## What to work on
From the listing below, copy out every line where the word "slab" appears.

## Given data

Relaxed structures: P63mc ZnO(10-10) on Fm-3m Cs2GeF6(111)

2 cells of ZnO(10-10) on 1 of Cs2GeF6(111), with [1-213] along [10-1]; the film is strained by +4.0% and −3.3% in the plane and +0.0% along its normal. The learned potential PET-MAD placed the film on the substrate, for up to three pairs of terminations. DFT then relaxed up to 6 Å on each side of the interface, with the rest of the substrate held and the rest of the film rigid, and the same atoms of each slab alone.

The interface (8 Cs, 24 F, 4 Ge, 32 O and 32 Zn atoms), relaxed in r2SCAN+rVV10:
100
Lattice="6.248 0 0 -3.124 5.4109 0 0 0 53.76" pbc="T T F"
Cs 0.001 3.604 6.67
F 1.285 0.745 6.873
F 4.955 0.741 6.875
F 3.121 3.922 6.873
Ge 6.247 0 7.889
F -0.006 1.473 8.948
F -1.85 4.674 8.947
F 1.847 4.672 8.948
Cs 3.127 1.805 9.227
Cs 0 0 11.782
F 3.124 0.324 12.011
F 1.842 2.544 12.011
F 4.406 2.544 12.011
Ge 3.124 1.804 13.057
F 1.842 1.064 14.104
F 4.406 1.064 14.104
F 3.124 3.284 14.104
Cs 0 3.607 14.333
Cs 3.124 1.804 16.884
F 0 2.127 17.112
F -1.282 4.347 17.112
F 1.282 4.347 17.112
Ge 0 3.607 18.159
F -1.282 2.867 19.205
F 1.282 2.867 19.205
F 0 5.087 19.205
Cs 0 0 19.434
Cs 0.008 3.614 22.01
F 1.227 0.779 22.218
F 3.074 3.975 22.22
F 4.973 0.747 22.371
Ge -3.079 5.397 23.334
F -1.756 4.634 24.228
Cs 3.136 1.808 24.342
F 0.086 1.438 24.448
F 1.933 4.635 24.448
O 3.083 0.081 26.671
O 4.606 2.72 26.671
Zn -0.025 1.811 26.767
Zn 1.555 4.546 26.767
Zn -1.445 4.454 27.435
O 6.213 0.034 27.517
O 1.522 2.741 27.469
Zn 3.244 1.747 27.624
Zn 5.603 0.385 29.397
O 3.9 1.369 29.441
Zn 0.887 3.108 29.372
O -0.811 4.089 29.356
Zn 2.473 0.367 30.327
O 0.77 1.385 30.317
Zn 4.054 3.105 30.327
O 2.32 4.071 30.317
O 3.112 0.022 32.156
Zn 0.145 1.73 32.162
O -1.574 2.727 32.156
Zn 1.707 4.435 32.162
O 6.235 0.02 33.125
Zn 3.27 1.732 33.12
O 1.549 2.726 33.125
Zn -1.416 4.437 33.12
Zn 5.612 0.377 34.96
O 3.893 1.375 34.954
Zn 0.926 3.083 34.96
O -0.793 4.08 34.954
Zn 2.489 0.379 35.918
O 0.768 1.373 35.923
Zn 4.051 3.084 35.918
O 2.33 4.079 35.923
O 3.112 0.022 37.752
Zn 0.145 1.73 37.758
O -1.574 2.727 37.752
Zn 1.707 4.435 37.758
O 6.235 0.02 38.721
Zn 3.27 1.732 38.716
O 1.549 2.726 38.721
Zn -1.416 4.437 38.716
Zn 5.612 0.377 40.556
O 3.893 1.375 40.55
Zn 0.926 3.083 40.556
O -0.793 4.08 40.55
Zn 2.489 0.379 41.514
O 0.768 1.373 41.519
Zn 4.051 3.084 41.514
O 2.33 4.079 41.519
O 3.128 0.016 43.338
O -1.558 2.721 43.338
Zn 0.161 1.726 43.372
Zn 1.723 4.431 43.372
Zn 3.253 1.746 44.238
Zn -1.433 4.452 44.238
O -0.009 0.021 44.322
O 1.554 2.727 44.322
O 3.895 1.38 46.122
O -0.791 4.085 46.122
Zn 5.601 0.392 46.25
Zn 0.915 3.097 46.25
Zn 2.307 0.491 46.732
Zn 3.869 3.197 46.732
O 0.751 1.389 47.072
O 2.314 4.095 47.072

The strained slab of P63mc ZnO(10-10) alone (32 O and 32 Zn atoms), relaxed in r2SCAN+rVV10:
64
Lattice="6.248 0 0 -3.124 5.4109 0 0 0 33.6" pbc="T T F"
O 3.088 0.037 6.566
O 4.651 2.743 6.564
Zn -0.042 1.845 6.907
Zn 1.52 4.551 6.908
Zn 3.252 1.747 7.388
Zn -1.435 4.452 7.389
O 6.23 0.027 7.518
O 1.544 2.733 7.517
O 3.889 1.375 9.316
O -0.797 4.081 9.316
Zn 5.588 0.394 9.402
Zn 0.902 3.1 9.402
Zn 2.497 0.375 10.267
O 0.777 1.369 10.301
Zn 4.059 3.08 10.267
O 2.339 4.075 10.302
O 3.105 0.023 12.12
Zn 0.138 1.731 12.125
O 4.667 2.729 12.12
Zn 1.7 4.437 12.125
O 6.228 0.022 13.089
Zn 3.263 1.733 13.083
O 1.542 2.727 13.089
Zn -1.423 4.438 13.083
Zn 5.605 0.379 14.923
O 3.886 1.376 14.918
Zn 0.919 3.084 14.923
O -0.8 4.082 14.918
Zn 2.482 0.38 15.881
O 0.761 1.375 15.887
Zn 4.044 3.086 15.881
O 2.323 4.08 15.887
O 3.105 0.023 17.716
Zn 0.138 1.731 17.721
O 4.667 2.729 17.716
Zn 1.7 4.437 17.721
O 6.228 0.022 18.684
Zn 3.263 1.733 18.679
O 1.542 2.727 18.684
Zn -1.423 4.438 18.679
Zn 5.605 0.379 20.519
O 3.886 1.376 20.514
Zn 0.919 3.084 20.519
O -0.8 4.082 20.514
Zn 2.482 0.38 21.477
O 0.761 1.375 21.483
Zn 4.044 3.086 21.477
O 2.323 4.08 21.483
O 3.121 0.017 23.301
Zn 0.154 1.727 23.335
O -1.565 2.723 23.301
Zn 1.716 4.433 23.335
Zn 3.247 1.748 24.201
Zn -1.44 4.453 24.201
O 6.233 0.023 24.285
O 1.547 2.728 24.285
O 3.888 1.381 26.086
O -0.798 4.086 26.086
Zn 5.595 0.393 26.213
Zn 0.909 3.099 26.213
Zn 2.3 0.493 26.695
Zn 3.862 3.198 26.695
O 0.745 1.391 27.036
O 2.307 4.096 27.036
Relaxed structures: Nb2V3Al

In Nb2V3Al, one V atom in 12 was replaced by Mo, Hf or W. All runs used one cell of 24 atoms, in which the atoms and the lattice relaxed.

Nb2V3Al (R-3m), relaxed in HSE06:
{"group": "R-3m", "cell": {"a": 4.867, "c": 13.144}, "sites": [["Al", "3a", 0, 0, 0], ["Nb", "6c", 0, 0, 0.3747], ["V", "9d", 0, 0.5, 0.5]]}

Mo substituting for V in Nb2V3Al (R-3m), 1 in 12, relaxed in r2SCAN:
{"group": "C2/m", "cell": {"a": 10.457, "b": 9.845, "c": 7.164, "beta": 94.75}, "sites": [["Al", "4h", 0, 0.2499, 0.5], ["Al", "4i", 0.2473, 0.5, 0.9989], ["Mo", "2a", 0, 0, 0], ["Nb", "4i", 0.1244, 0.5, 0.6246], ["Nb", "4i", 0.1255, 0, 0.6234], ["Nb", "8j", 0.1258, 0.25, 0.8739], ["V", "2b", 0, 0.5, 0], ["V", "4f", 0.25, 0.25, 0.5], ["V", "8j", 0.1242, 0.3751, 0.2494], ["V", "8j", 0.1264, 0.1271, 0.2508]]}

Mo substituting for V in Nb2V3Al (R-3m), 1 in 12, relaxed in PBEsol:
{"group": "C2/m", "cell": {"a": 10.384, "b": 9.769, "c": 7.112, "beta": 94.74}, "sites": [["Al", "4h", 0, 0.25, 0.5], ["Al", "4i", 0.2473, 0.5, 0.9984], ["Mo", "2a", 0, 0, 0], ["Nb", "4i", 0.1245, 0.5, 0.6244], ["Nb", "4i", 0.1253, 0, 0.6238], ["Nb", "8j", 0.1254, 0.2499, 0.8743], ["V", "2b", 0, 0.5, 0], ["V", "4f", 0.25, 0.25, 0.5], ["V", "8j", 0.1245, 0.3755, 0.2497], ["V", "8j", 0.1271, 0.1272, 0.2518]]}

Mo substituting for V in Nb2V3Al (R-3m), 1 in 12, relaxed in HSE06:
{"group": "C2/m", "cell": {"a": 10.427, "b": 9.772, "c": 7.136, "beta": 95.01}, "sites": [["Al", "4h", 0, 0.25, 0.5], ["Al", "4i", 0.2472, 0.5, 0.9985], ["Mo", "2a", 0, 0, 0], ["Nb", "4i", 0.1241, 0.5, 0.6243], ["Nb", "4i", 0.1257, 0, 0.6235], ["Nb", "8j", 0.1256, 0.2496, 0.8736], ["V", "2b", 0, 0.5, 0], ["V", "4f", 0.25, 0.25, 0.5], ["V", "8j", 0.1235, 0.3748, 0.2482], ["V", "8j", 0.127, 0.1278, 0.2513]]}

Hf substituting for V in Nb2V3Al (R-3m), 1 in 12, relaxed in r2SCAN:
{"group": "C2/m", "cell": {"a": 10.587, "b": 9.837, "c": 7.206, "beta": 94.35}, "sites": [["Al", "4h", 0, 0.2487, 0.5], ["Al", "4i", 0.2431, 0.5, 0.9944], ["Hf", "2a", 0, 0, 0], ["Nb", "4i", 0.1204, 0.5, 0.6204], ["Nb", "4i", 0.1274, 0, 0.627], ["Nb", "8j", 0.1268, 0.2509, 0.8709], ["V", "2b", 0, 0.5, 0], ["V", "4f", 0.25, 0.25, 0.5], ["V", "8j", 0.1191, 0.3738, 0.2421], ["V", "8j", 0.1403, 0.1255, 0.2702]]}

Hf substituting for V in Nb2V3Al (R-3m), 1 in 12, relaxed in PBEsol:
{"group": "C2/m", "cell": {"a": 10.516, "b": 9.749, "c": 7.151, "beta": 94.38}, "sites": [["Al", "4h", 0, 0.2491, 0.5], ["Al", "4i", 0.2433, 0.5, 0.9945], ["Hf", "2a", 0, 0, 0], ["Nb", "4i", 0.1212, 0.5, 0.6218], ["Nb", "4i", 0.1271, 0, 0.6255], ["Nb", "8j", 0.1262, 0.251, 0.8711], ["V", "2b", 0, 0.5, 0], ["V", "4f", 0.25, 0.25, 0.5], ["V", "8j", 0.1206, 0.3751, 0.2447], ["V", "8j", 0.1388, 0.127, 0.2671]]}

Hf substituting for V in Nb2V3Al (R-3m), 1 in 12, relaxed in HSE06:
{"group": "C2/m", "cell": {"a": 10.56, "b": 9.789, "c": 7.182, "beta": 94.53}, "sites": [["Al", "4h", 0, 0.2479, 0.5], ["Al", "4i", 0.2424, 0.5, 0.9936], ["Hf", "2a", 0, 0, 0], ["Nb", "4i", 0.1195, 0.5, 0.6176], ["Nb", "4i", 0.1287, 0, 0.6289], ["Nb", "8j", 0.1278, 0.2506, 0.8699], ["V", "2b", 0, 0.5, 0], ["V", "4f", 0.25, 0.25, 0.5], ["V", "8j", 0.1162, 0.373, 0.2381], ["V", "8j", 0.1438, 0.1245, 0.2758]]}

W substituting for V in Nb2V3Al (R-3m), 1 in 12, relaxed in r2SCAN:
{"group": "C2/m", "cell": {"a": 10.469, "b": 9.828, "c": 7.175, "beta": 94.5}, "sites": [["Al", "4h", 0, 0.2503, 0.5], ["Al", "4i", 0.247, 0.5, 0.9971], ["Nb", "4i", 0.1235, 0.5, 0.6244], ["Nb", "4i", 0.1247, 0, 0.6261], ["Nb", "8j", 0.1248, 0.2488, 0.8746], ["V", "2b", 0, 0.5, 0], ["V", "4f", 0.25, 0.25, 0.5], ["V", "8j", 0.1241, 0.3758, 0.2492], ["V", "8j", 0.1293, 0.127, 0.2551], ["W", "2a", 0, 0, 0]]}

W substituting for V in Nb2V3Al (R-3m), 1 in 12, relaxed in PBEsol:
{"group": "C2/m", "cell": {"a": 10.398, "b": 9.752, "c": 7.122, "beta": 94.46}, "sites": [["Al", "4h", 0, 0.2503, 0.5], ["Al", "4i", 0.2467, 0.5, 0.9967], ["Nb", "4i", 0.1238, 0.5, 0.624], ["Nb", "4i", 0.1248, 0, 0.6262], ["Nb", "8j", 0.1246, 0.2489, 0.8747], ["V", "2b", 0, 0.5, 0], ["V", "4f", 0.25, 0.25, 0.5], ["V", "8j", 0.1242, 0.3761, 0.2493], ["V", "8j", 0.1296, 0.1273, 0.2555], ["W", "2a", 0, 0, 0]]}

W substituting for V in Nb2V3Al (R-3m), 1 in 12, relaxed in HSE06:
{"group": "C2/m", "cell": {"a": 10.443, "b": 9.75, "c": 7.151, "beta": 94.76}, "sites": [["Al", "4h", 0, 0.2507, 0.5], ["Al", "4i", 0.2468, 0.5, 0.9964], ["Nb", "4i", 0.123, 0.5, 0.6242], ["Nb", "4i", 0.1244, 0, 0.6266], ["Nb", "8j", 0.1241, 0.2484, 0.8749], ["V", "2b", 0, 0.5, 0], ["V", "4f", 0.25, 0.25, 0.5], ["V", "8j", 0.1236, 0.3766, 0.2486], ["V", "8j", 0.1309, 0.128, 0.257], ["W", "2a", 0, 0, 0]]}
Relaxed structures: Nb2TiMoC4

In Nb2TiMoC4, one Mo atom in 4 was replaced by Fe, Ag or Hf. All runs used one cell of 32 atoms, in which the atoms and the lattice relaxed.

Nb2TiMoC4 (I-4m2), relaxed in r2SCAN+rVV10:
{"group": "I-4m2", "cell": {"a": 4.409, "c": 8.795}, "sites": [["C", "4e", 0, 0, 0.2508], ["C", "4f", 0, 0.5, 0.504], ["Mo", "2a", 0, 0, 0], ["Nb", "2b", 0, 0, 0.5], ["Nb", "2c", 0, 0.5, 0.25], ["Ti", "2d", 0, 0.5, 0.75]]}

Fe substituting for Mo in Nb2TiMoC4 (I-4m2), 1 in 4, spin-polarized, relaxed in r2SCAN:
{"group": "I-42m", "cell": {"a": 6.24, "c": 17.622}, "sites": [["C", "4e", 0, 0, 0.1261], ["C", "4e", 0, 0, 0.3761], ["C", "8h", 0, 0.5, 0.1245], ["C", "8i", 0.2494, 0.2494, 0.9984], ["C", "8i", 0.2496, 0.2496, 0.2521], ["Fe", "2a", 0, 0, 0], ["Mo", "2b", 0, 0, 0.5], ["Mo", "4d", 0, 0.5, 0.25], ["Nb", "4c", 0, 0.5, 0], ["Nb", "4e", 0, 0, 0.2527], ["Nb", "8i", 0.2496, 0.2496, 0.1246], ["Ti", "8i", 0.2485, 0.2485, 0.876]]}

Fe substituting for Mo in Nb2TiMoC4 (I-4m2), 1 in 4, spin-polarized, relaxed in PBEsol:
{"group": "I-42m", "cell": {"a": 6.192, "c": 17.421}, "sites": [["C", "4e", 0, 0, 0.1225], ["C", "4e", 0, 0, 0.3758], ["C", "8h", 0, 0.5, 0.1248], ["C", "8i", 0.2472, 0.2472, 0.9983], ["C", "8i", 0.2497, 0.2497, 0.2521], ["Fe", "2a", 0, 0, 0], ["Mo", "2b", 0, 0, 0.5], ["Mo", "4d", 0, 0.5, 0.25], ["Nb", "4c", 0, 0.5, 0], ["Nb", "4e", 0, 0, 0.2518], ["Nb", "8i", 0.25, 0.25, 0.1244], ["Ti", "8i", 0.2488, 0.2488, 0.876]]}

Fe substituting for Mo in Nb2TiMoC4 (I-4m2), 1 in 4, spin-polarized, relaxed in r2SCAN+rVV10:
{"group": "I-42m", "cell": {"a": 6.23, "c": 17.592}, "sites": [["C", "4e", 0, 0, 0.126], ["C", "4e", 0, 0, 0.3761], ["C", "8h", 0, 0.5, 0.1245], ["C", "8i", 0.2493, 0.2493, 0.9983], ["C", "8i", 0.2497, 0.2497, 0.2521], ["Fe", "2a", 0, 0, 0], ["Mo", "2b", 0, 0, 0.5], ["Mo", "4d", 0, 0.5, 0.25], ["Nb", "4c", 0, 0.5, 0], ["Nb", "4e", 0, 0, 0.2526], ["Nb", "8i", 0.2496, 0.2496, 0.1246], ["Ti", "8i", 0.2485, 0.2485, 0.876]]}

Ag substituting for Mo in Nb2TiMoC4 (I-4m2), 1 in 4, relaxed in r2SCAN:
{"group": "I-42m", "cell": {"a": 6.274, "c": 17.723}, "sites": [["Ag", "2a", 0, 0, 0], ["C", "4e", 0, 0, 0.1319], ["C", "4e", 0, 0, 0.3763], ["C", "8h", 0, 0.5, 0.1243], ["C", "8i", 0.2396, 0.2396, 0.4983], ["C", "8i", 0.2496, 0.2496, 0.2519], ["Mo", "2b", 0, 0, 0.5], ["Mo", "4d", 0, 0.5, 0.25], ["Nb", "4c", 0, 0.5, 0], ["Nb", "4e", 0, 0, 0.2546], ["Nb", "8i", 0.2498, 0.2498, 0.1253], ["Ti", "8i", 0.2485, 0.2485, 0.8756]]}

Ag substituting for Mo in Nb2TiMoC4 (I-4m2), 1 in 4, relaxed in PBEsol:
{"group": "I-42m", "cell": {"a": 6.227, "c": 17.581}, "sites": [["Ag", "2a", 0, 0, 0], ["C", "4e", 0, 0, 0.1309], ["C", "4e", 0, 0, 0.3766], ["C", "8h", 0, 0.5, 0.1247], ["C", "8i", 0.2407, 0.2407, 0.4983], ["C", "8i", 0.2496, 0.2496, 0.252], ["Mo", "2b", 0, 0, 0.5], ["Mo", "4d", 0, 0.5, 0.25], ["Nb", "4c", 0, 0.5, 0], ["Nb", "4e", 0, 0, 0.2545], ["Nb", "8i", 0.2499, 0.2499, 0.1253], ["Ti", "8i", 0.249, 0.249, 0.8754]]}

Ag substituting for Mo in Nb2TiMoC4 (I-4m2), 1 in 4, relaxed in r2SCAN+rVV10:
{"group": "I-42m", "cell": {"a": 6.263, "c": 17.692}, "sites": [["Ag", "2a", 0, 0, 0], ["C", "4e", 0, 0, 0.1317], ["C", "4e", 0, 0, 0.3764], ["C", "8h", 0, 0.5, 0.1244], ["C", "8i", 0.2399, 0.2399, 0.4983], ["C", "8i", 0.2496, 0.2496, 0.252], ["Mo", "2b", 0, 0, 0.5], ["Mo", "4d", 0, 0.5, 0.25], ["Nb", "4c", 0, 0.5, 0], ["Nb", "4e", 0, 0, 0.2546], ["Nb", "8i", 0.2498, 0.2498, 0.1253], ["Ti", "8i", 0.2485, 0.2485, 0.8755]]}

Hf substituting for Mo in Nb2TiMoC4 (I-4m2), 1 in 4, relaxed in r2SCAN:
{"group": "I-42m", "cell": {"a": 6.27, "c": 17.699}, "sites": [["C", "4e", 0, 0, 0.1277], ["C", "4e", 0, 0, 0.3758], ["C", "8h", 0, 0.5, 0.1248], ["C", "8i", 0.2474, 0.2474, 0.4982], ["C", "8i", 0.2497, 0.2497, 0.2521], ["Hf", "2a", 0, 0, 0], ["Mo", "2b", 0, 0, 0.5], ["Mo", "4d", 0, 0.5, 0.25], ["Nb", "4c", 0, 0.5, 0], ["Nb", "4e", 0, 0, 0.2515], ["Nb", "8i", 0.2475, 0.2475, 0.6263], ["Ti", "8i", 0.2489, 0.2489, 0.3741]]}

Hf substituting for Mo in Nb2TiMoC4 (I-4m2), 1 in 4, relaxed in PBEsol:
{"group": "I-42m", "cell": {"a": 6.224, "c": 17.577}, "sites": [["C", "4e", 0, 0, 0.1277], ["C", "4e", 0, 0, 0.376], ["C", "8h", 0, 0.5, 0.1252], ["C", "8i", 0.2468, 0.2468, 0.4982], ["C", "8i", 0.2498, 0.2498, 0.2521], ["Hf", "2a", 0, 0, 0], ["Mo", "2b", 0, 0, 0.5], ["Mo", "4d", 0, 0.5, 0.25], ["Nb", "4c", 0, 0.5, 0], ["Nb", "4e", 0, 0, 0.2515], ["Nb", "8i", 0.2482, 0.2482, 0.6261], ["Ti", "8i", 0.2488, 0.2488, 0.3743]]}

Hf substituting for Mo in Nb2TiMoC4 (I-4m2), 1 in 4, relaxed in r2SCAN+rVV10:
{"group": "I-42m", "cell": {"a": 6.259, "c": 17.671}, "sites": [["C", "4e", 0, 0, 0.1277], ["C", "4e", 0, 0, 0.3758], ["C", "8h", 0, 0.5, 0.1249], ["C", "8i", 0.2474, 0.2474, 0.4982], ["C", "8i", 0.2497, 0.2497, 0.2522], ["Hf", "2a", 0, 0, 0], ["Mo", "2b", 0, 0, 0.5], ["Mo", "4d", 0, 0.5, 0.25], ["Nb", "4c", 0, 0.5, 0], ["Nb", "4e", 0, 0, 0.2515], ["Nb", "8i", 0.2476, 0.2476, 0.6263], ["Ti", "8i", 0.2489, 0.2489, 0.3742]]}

## Exercise solution
2 cells of ZnO(10-10) on 1 of Cs2GeF6(111), with [1-213] along [10-1]; the film is strained by +4.0% and −3.3% in the plane and +0.0% along its normal. The learned potential PET-MAD placed the film on the substrate, for up to three pairs of terminations. DFT then relaxed up to 6 Å on each side of the interface, with the rest of the substrate held and the rest of the film rigid, and the same atoms of each slab alone.
The strained slab of P63mc ZnO(10-10) alone (32 O and 32 Zn atoms), relaxed in r2SCAN+rVV10:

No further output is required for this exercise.